A group of distinguished securities law professors have submitted a comment to the SEC on the proposed rule that would require additional disclosures about climate change. Some highlights [footnotes omitted]:
—The Commission’s disclosure authority extends not just to information relevant to investor trading decisions but also to information used by investors in connection with the exercise of their voting power.
—Even a narrow reading of the legislative history of the original securities laws supports the Commission’s authority to pursue the Proposal because climate-related matters impact the most important aspect of any securities transaction—the price at which investors buy or sell— and Congress was focused on valuation matters, among others, when it adopted the Securities Act in 1933.

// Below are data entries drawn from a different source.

compound, case, theory, remark, AIM charge q(O) of that atom [e]
oxygen interstitial (O_i) in a-InGaZnO4 quenched at a rate of 270 K/ps, "charge -1, with O bonded to Ga at 1.97 Å, In at 2.15 Å, In at 2.16 Å, In at 2.36 Å", r2SCAN meta-GGA, a learned potential made the glass, -1.31
amorphous indium gallium oxide (In:Ga = 3:1 in atomic ratio) with interstitial oxygen, "charge -1, with O bonded to Ga at 1.91 Å, Ga at 2.07 Å, Ga at 2.11 Å, In at 2.55 Å", r2SCAN meta-GGA, a learned potential made the glass, -1.15
interstitial O in a non-crystalline In-Ga-Zn mixed oxide (In:Ga:Zn = 10:1:1 by moles of metal), "net charge -1, bond distances: O-Zn 2.05 Å, O-In 2.19/2.29 Å", r2SCAN meta-GGA, a learned potential made the glass; a lower form of another sort isn't counted, -0.95
interstitial O in amorphous In-Ga-Zn oxide (In:Ga:Zn = 3:1:1), "charge -1, with O bonded to In at 2.21 Å, In at 2.25 Å, In at 2.27 Å", r2SCAN meta-GGA, a learned potential made the glass, -1.02
amorphous gallium zinc oxide (Ga:Zn = 1:2 in atomic ratio) with interstitial oxygen, "charge state -1, O–Zn bond lengths 1.96, 1.98 and 2.06 Å", r2SCAN meta-GGA, a learned potential made the glass, -0.88
interstitial O in amorphous In-Ga oxide (In:Ga = 2:1), "charge -1, with O bonded to Ga at 1.98 Å, In at 2.37 Å, In at 2.41 Å, In at 2.48 Å", r2SCAN meta-GGA, a learned potential made the glass, -1.00
amorphous indium zinc oxide (In:Zn = 5:1 in atomic ratio) with interstitial oxygen, "charge -1, with O bonded to Zn at 2.03 Å, In at 2.31 Å, In at 2.32 Å, In at 2.41 Å", r2SCAN meta-GGA, a learned potential made the glass, -1.14
amorphous indium gallium oxide (In:Ga = 1:2 in atomic ratio) with interstitial oxygen, "charge state -1, O–Ga bond lengths 1.84, 1.93 and 1.94 Å", r2SCAN meta-GGA, a learned potential made the glass, -1.31
interstitial O in a non-crystalline In-Ga-Zn mixed oxide (In:Ga:Zn = 1:4:1 by moles of metal), "charge -1, with O bonded to Ga at 1.86 Å, Ga at 1.93 Å, Zn at 2.04 Å, Ga at 2.10 Å", r2SCAN meta-GGA, a learned potential made the glass, -1.33
interstitial O in a non-crystalline In-Ga-Zn mixed oxide (In:Ga:Zn = 2:1:1 by moles of metal), "charge -1, with O bonded to Ga at 2.05 Å, Zn at 2.09 Å, In at 2.19 Å, In at 2.51 Å", r2SCAN meta-GGA, a learned potential made the glass, -1.08
amorphous gallium zinc oxide (Ga:Zn = 1:5 in atomic ratio) with interstitial oxygen, "charge -1, with O bonded to Zn at 1.94 Å, Zn at 2.02 Å, Zn at 2.07 Å, Zn at 2.11 Å", r2SCAN meta-GGA, a learned potential made the glass, -1.12
interstitial O in a non-crystalline In-Ga-Zn mixed oxide (In:Ga:Zn = 1:2:1 by moles of metal), "-1 charge state, O coordinated by two Ga (1.86, 1.98 Å) and one In (2.39 Å)", r2SCAN meta-GGA, a learned potential made the glass; a lower form of another sort isn't counted; the holes would rather be in the valence band, -1.09
amorphous gallium zinc oxide (Ga:Zn = 2:1 in atomic ratio) with interstitial oxygen, "-1 charge state, O coordinated by two Ga (1.88, 1.96 Å) and one Zn (2.08 Å)", r2SCAN meta-GGA, a learned potential made the glass; a lower form of another sort isn't counted; the holes would rather be in the valence band, -1.03
interstitial O in a non-crystalline In-Ga-Zn mixed oxide (In:Ga:Zn = 1:3:2 by moles of metal), "charge -1, with O bonded to Ga at 1.99 Å, Ga at 2.10 Å, Zn at 2.26 Å, Ga at 2.27 Å", r2SCAN meta-GGA, a learned potential made the glass; a lower form of another sort isn't counted, -1.04
interstitial O in a non-crystalline In-Ga-Zn mixed oxide (In:Ga:Zn = 4:2:3 by moles of metal), "charge -1, with O bonded to Ga at 1.84 Å, Zn at 1.95 Å, In at 2.15 Å", r2SCAN meta-GGA, a learned potential made the glass, -1.10
interstitial O in a non-crystalline In-Ga-Zn mixed oxide (In:Ga:Zn = 5:1:6 by moles of metal), "charge -1, with O bonded to Zn at 2.04 Å, In at 2.18 Å", r2SCAN meta-GGA, a learned potential made the glass, -0.89
interstitial O in a non-crystalline In-Ga-Zn mixed oxide (In:Ga:Zn = 2:3:1 by moles of metal), "net charge -1, bond distances: O-Ga 1.88 Å, O-In 2.17/2.35 Å", r2SCAN meta-GGA, a learned potential made the glass; a lower form of another sort isn't counted, -0.92
interstitial O in a non-crystalline In-Ga-Zn mixed oxide (In:Ga:Zn = 4:1:1 by moles of metal), "charge -1, with O bonded to In at 2.13 Å, In at 2.22 Å, In at 2.33 Å, In at 2.37 Å", r2SCAN meta-GGA, a learned potential made the glass, -1.10
interstitial O in a non-crystalline In-Ga-Zn mixed oxide (In:Ga:Zn = 1:3:6 by moles of metal), "charge -1, with O bonded to Ga at 1.85 Å, Ga at 1.93 Å", r2SCAN meta-GGA, a learned potential made the glass; a lower form of another sort isn't counted, -0.95
amorphous indium zinc oxide (In:Zn = 1:3 in atomic ratio) with interstitial oxygen, "charge -1, with O bonded to Zn at 1.92 Å, In at 2.10 Å, In at 2.11 Å, Zn at 2.12 Å", r2SCAN meta-GGA, a learned potential made the glass, -1.13
interstitial O in amorphous In-Zn oxide (In:Zn = 2:1), "charge -1, with O bonded to In at 2.12 Å, In at 2.22 Å, In at 2.33 Å", r2SCAN meta-GGA, a learned potential made the glass, -1.07
amorphous gallium zinc oxide (Ga:Zn = 5:1 in atomic ratio) with interstitial oxygen, "charge -1, with O bonded to Ga at 2.09 Å, Zn at 2.09 Å, Ga at 2.14 Å", r2SCAN meta-GGA, a learned potential made the glass, -0.88
amorphous indium gallium oxide (In:Ga = 1:1 in atomic ratio) with interstitial oxygen, "-1 charge state, O coordinated by two Ga (2.03, 2.06 Å) and one In (2.12 Å)", r2SCAN meta-GGA, a learned potential made the glass, -0.97
amorphous indium zinc oxide (In:Zn = 1:2 in atomic ratio) with interstitial oxygen, "charge state -1, O–In bond lengths 2.18, 2.22 and 2.38 Å", r2SCAN meta-GGA, a learned potential made the glass, -0.97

—Without standardization, investors lack the ability to assess the risk of greenwashing and other practices meant to conceal and confuse regarding these risks, trends, uncertainties, and opportunities. There is extensive evidence that markets currently do not have sufficient information to price climate-related risk accurately, even though climate-related matters may lead to significant write-downs.
—Regardless of one’s normative stance, however, it is an uncontroversial proposition that competition for investor capital should not be based on misleading or incomplete information. And yet, ESG information today lacks consistency, comparability, and reliability despite the large pools of capital at stake.
—As a foundational matter, we emphasize that nothing in the federal securities statutes or in judicial precedent, including Supreme Court precedent, imposes a materiality constraint on Commission rulemaking, or requires the Commission to incorporate materiality qualifiers in the language of specific disclosure rules.